» **EXERCISE AIM**
Extract all lines from the data beneath that include the word "surface".

[Dataset entries]
▽

Computed values

rVV10 gives a sheet of TiSnPtS6 (space group R3) (3 layers) a cleavage energy of 0.41 J/m².
DFT-HSE06 gives a (110)-cut slab of Al3CuFe2 (about 8 Å thick, with manganese in place of the outermost copper) (remark: doubtful) a work function of 4.60 eV.
DFT-r2SCAN gives the (100) surface plane of AgCs3F4 (space group Immm, orthorhombic) (film thickness 8.1 Å) a calculated smallest direct gap of 2.396 eV.
DFT-r2SCAN predicts that K2O (potassium oxide) (space group P4_2/mnm, tetragonal) has a volume of 25.7 Å³ per atom. In experiments on K2O (Fm-3m), the volume is 22.22 Å³/atom (diffraction).
PET-OMAD-S+D3(BJ) (machine-learned potential) gives BiBa2Li8Sb3 (space group Pm, monoclinic) a transverse speed of sound in a polycrystal of 2.265 km/s and an elastic Debye temperature of 263.3 K.
BEEF-vdW gives a neutral Co-on-Ir antisite in MoIr2Co (space group Cmcm) (32-atom cell) a density of states within about 0.4 eV of the Fermi level of 0.849 states/eV per atom, a spin polarisation near the Fermi level of 5.69 %, a net spin moment of the cell of 4.659 μB and a largest spin moment on one atom of 1.081 μB.
optB86b-vdW gives neutral V(Pt) (next to 8 Al, 1 Ni, 4 Pt and 1 Ru) in Al5Ni2Pt2Ru (space group P4mm, tetragonal) (cell size N_atoms = 40) a density of states within about 0.4 eV of the Fermi level of 0.415 states/eV per atom.
DFT-r2SCAN predicts that the (110) surface plane of D03 Fe3Ge (film thickness 8.0 Å) has a magnetic moment of 1.87 μB per atom.
WC gives Ni7PdFe4 (space group P-1, triclinic) a density of states within about 0.4 eV of the Fermi level of 0.974 states/eV per atom, a spin polarisation near the Fermi level of -62.41 % and a largest spin moment on one atom of 2.746 μB.
DFT-HSE06 gives Ge2SnF8 (space group C2/m, monoclinic) a calculated widest gap near the Fermi level of 4.676 eV and a calculated gap between filled and empty levels of 4.676 eV.
DFT-PBEsol gives Ge(Al) (next to 8 Al and 4 Mg) in Al2Mg (space group Fddd, orthorhombic) (1/16 substitution) a substitution energy of -0.02 eV.
DFT-r2SCAN predicts that P(C) in Rh6Mg2C (space group Fm-3m, cubic) (1/4 substitution) has a substitution energy of -1.25 eV.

△

» **ANSWER TO THIS EXERCISE**
DFT-r2SCAN gives the (100) surface plane of AgCs3F4 (space group Immm, orthorhombic) (film thickness 8.1 Å) a calculated smallest direct gap of 2.396 eV.
DFT-r2SCAN predicts that the (110) surface plane of D03 Fe3Ge (film thickness 8.0 Å) has a magnetic moment of 1.87 μB per atom.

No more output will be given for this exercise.